▶ EXERCISE DIRECTIONS: For the string "metastable", find every matching line in the records and copy it.
### DATA FOR PROCESSING
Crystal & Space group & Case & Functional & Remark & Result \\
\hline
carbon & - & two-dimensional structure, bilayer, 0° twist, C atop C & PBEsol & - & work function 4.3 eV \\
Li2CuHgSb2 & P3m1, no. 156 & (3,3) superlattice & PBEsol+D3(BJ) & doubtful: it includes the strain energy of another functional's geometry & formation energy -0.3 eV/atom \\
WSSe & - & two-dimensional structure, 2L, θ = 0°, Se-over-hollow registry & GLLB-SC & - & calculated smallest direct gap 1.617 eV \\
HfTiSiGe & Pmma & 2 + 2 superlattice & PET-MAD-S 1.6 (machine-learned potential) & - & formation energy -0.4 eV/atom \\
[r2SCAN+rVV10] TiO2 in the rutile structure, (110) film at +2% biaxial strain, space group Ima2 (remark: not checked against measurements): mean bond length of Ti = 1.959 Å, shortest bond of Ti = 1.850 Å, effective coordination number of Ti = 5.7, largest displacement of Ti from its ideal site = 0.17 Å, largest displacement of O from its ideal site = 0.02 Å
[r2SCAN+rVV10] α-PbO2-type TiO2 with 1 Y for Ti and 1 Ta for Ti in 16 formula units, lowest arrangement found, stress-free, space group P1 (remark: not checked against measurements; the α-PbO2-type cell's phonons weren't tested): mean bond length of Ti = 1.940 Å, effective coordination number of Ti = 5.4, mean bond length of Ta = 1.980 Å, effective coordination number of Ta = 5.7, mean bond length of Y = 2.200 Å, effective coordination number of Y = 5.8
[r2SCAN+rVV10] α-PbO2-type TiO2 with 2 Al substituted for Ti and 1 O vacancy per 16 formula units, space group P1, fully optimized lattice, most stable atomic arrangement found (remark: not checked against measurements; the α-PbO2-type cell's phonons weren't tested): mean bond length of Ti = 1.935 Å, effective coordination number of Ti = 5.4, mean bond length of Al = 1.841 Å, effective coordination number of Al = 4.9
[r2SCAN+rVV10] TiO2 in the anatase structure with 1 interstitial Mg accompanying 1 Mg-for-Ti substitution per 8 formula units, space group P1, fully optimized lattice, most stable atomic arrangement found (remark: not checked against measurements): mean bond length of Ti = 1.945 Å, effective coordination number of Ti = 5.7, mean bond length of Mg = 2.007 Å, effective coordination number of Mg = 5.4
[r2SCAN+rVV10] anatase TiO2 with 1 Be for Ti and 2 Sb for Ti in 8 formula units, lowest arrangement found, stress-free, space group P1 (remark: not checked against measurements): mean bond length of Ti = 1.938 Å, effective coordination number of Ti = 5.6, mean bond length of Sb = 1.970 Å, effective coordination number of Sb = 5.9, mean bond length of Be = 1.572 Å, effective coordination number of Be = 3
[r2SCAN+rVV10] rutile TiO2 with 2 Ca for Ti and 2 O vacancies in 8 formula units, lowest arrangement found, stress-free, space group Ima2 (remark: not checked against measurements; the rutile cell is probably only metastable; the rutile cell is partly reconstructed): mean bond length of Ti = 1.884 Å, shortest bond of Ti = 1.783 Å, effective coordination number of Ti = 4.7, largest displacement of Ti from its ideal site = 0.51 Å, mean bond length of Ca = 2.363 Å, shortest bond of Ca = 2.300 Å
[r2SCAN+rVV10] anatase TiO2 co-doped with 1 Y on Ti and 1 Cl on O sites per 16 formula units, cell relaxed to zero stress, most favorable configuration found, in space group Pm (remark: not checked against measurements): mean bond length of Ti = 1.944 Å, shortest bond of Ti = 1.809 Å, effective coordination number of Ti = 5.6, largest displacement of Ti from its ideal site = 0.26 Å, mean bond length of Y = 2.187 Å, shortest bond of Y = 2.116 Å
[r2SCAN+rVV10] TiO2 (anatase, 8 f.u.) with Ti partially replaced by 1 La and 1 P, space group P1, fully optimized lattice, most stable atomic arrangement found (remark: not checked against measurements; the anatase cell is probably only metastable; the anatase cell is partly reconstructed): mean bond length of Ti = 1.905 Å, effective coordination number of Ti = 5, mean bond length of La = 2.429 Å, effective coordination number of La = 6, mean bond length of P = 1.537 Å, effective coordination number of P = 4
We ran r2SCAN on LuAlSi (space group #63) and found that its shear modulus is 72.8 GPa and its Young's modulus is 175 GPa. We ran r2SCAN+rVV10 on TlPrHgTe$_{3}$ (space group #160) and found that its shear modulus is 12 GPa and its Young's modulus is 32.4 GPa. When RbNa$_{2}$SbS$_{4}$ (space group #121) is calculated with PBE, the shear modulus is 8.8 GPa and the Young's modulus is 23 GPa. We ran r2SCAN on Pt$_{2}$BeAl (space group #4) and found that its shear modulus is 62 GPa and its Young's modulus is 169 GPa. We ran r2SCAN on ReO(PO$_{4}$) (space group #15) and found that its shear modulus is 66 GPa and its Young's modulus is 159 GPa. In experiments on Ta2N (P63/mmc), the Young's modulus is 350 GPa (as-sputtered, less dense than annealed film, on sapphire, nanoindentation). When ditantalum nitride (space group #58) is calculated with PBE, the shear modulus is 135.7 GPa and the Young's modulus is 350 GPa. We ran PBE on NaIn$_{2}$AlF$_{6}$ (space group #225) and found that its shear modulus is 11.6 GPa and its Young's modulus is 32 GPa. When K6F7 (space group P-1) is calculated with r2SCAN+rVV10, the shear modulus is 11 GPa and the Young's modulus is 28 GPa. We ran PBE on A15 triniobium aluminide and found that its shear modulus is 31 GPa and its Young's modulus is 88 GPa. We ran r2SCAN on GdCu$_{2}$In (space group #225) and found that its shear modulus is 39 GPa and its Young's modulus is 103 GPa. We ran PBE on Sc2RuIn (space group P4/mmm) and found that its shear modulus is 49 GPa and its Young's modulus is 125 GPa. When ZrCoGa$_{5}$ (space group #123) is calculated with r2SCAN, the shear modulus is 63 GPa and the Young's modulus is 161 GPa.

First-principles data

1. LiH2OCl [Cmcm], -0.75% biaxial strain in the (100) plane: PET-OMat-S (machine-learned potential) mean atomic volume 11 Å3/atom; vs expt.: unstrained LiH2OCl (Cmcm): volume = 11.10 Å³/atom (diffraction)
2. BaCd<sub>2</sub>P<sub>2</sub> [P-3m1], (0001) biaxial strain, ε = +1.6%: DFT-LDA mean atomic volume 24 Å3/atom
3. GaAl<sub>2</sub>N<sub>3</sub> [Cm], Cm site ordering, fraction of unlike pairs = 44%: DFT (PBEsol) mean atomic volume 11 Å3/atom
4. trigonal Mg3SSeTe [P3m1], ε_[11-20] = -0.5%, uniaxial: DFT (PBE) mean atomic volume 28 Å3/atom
######
▶ RESPONSE AREA:
[r2SCAN+rVV10] rutile TiO2 with 2 Ca for Ti and 2 O vacancies in 8 formula units, lowest arrangement found, stress-free, space group Ima2 (remark: not checked against measurements; the rutile cell is probably only metastable; the rutile cell is partly reconstructed): mean bond length of Ti = 1.884 Å, shortest bond of Ti = 1.783 Å, effective coordination number of Ti = 4.7, largest displacement of Ti from its ideal site = 0.51 Å, mean bond length of Ca = 2.363 Å, shortest bond of Ca = 2.300 Å
[r2SCAN+rVV10] TiO2 (anatase, 8 f.u.) with Ti partially replaced by 1 La and 1 P, space group P1, fully optimized lattice, most stable atomic arrangement found (remark: not checked against measurements; the anatase cell is probably only metastable; the anatase cell is partly reconstructed): mean bond length of Ti = 1.905 Å, effective coordination number of Ti = 5, mean bond length of La = 2.429 Å, effective coordination number of La = 6, mean bond length of P = 1.537 Å, effective coordination number of P = 4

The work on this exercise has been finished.